Reputation: 7025
My Kafka Streams aggregation reads a compact topic and does this:
(0_10, ..)
, (0_11, ..)
--->
(0, [10])
(0, [10, 11])
I would like to know how to control aggregation time-window, so it doesn't spit a message for each incoming message, but waits and aggregates some of them. Imagine Stream App consumes these messages:
(0_10, ..)
(1_11, ..)
(0_13, ..)
and if the 3 previous messages arrive in a short time window, I expect to see this:
(0,[10])
(0, [10, 13])
(1, [11])
I cannot figure out, how to tell my Kafka Stream application how long to wait for more aggregations, before spitting a new value.
My code is very simple
builder
.table(keySerde, valueSerde, sourceTopic)
.groupBy(StreamBuilder::groupByMapper)
.aggregate(
StreamBuilder::aggregateInitializer,
StreamBuilder::aggregateAdder,
StreamBuilder::aggregateSubtractor)
.to(...);
Currently, it sometime aggregates in batches, but not sure how to tweak it:
{"Aggregate":[100]}
{"Aggregate":[100,300,301,302]}
{"Aggregate":[100,300,301,302,404]}
Upvotes: 4
Views: 3376
Reputation: 38113
I would like to know how to control aggregation time-window, so it doesn't spit a message for each incoming message, but waits and aggregates some of them.
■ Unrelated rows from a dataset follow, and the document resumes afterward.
Relaxed structures: P21/c Pb2O3(100) on P42/mnm SnO2(100)

1 cell of Pb2O3(100) on 3 of SnO2(100), with [010] along [01-1]; the film is strained by +3.9% and −0.7% in the plane and −1.1% along its normal. The learned potential PET-MAD placed the film on the substrate, for up to three pairs of terminations. DFT then relaxed up to 6 Å on each side of the interface, with the rest of the substrate held and the rest of the film rigid, and the same atoms of each slab alone.

The interface (96 O, 32 Pb and 24 Sn atoms), relaxed in r2SCAN+rVV10:
152
Lattice="3.2048 4.7519 0 -6.4097 4.7519 0 0 0 60.48" pbc="T T F"
O -0.001 1.725 7.327
O -3.206 6.477 7.327
O -0.001 6.477 7.327
Sn -1.603 2.321 8.361
Sn -4.808 7.073 8.361
Sn -1.603 7.073 8.361
O -3.205 3.425 9.221
O 0 3.425 9.221
O -3.205 8.177 9.221
O -4.809 5.725 9.879
O -1.604 5.725 9.879
O 1.601 5.725 9.879
Sn -0.001 0.005 10.763
Sn -3.206 4.757 10.763
Sn -0.001 4.757 10.763
O -4.809 3.822 11.671
O -1.604 3.822 11.671
O 1.601 3.822 11.671
O 0 1.451 12.222
O -3.205 6.203 12.222
O 0 6.203 12.222
Sn -1.602 2.376 13.135
Sn 1.602 2.376 13.135
Sn -1.602 7.128 13.135
O -3.205 3.299 14.059
O 0 3.3 14.059
O -3.205 8.052 14.059
O -4.807 5.676 14.588
O -1.602 5.676 14.588
O 1.602 5.676 14.588
Sn 0 0 15.511
Sn -3.205 4.752 15.511
Sn 0 4.752 15.511
O -4.807 3.828 16.435
O -1.602 3.828 16.435
O 1.602 3.828 16.435
O 0 1.452 16.963
O -3.205 6.204 16.963
O 0 6.204 16.963
Sn -1.602 2.376 17.887
Sn 1.602 2.376 17.887
Sn -1.602 7.128 17.887
O -3.205 3.299 18.811
O 0 3.3 18.811
O -3.205 8.052 18.811
O -4.807 5.676 19.34
O -1.602 5.676 19.34
O 1.602 5.676 19.34
Sn 0 0 20.263
Sn -3.205 4.752 20.263
Sn 0 4.752 20.263
O -4.81 3.795 21.144
O -1.603 3.808 21.16
O 1.606 3.829 21.165
O -0.013 6.158 21.745
O 0.029 1.436 21.752
O -3.223 6.175 21.755
Sn -1.584 2.359 22.614
Sn -1.632 7.109 22.623
Sn 1.616 2.455 22.669
O -3.221 3.319 23.409
O -0.012 3.38 23.517
O -3.164 8.17 23.511
O -4.742 5.821 24.165
O 1.553 5.777 24.174
O -1.633 5.775 24.261
Sn -3.222 4.58 24.914
Sn 0.013 0.112 25.061
Sn 0.006 4.757 25.093
O -1.641 3.6 25.708
O 1.676 3.791 25.837
O -4.794 3.962 25.971
O 0.049 1.478 26.617
Pb -4.188 6.659 26.952
O -0.27 5.299 27.171
Pb -0.894 3.212 27.705
O -2.89 3.672 28.406
O 1.127 3.049 28.534
Pb -3.143 9.063 29.012
Pb -0.204 6.436 29.137
O -1.183 1.626 29.293
O -2.318 6.614 29.314
O -0.602 4.499 30.145
Pb -2.795 4.832 30.446
O -4.886 5.4 30.413
Pb 0.609 2.603 30.568
O -3.303 2.825 31.094
O 2.236 3.856 31.102
O -0.247 2.168 32.399
O -2.593 5.658 32.419
Pb 1.215 5.442 32.534
Pb -1.911 7.849 32.573
Pb -4.947 6.516 34.043
Pb -1.665 4.174 34.083
O -3.409 2.688 34.215
O 2.145 3.955 34.193
O -0.446 2.02 35.421
O -2.642 5.97 35.407
Pb 2.336 4.729 36.155
Pb -0.874 7.047 36.173
O -5.111 4.332 36.315
O 0.13 5.012 36.311
O 1.842 2.801 37.177
O -2.527 3.483 37.178
Pb -0.36 3.084 37.339
Pb -3.562 5.52 37.322
O -0.783 1.039 38.075
O -1.793 6.597 38.088
O -0.168 3.861 39.299
O -4.232 5.122 39.278
Pb -2.77 8.397 39.413
Pb 0.513 6.052 39.453
Pb -2.523 4.718 40.922
Pb 0.76 2.376 40.963
O -0.984 0.89 41.094
O -1.84 6.91 41.073
O -0.217 4.172 42.287
O -4.431 4.974 42.301
Pb -1.649 7.683 43.035
Pb 1.551 5.25 43.053
O -2.687 2.535 43.194
O -3.855 7.967 43.191
O -0.103 1.685 44.057
O -2.143 5.755 44.057
Pb -1.137 3.723 44.201
Pb -4.345 6.039 44.218
O -4.768 3.994 44.954
O 0.631 4.799 44.968
O -1.808 3.325 46.158
O -4.154 6.815 46.179
Pb -0.345 6.599 46.293
Pb -3.472 9.006 46.333
Pb -0.098 2.921 47.802
Pb -3.225 5.331 47.842
O -4.969 3.845 47.974
O 0.585 5.112 47.953
O -4.225 7.084 49.242
O -1.954 3.201 49.279
Pb 0.728 5.903 49.897
Pb -2.471 8.22 49.919
O -0.292 0.734 50.011
O -1.471 6.167 50.022
O 0.384 4.02 51.044
O -4.092 4.551 50.955
Pb -1.884 4.215 51.202
Pb -5.103 6.6 51.158
O -2.457 2.124 51.9
O -3.329 7.799 51.902
O 0.438 1.41 52.936
Pb 1.819 4.975 53.026
O -1.749 5.153 53.01
Pb -1.354 7.265 53.122

The strained slab of P21/c Pb2O3(100) alone (48 O and 32 Pb atoms), relaxed in r2SCAN+rVV10:
80
Lattice="3.2048 4.7519 0 -6.4097 4.7519 0 0 0 40.32" pbc="T T F"
Pb -0.666 3.494 7.277
O -5.613 4.626 7.436
O -0.255 5.61 7.358
Pb -3.799 5.838 7.355
O 1.337 2.984 8.46
O -2.754 3.904 8.463
Pb -0.117 6.564 9.151
Pb -3.304 8.945 9.195
O -2.387 6.755 9.299
O -1.101 1.493 9.371
O -0.538 4.599 10.307
O -4.908 5.309 10.337
Pb 0.482 2.566 10.438
Pb -2.727 4.871 10.456
O -3.263 2.82 11.072
O 2.226 3.722 11.109
O -0.238 2.182 12.372
O -2.583 5.672 12.393
Pb 1.225 5.456 12.507
Pb -1.902 7.863 12.547
Pb -4.938 6.53 14.016
Pb -1.655 4.188 14.057
O -3.399 2.702 14.188
O 2.155 3.969 14.167
O -0.436 2.034 15.395
O -2.632 5.983 15.381
Pb 2.346 4.743 16.129
Pb -0.864 7.061 16.146
O -5.101 4.346 16.288
O 0.14 5.026 16.285
O 1.851 2.814 17.151
O -2.518 3.496 17.151
Pb -0.35 3.098 17.312
Pb -3.552 5.534 17.295
O -0.773 1.053 18.048
O -1.784 6.611 18.062
O -0.159 3.874 19.273
O -4.223 5.136 19.252
Pb 0.523 6.066 19.427
Pb -2.76 8.411 19.387
Pb 0.769 2.39 20.936
Pb -2.513 4.732 20.896
O -1.83 6.924 21.047
O -0.975 0.904 21.068
O -0.207 4.186 22.26
O -4.421 4.988 22.275
Pb 1.56 5.264 23.026
Pb -1.639 7.697 23.008
O -2.677 2.549 23.168
O -3.845 7.98 23.165
O -0.093 1.699 24.031
O -2.133 5.769 24.03
Pb -1.127 3.737 24.175
Pb -4.335 6.053 24.192
O -4.758 4.008 24.928
O 0.641 4.813 24.942
O -1.798 3.339 26.132
O -4.144 6.829 26.152
Pb -0.336 6.613 26.267
Pb -3.462 9.02 26.306
Pb -0.089 2.935 27.776
Pb -3.216 5.344 27.816
O -4.96 3.858 27.948
O 0.594 5.126 27.926
O -4.215 7.098 29.216
O -1.944 3.215 29.253
Pb 0.738 5.917 29.871
Pb -2.461 8.234 29.892
O -0.282 0.748 29.984
O -1.461 6.181 29.995
O -4.082 4.565 30.929
O 0.394 4.034 31.017
Pb -5.093 6.614 31.131
Pb -1.874 4.229 31.176
O -2.447 2.138 31.874
O -3.319 7.813 31.876
O 0.447 1.424 32.91
Pb 1.828 4.989 32.999
O -1.739 5.167 32.984
Pb -1.344 7.279 33.096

This is not possible with Kafka Streams' windowing. Generally speaking, Kafka Streams windows don't "close" or "end" in the sense that you can't tell it to produce a final result once a window "closes" (there's no such concept). This is to accommodate late arriving results. You will see updates as messages arrive to the aggregation window. The frequency with which Kafka Streams spits out updates depends on caching (see below). For more see: How to send final kafka-streams aggregation result of a time windowed KTable?
Currently, it sometime aggregates in batches, but not sure how to tweak it:
What you're seeing there most likely is the result of caching in the stores that back the KTables
. KTables
only forward downstream messages when their changelogs flush and their offsets are committed. This is to maintain consistency in case their state needs to be restored. If you change your Kafka Streams' application's commit interval your cache flushes will be less frequent, and consequently you will see fewer updates forwarded from KTable
s (changelogs, aggregations, etc). But that's not related to windowing.
With all that said, if you want to do a windowed aggregate of a changelog stream, you can transform it from KTable
to KStream
using KTable#toStream()
. Then you can specify windows in your aggregation step.
Upvotes: 5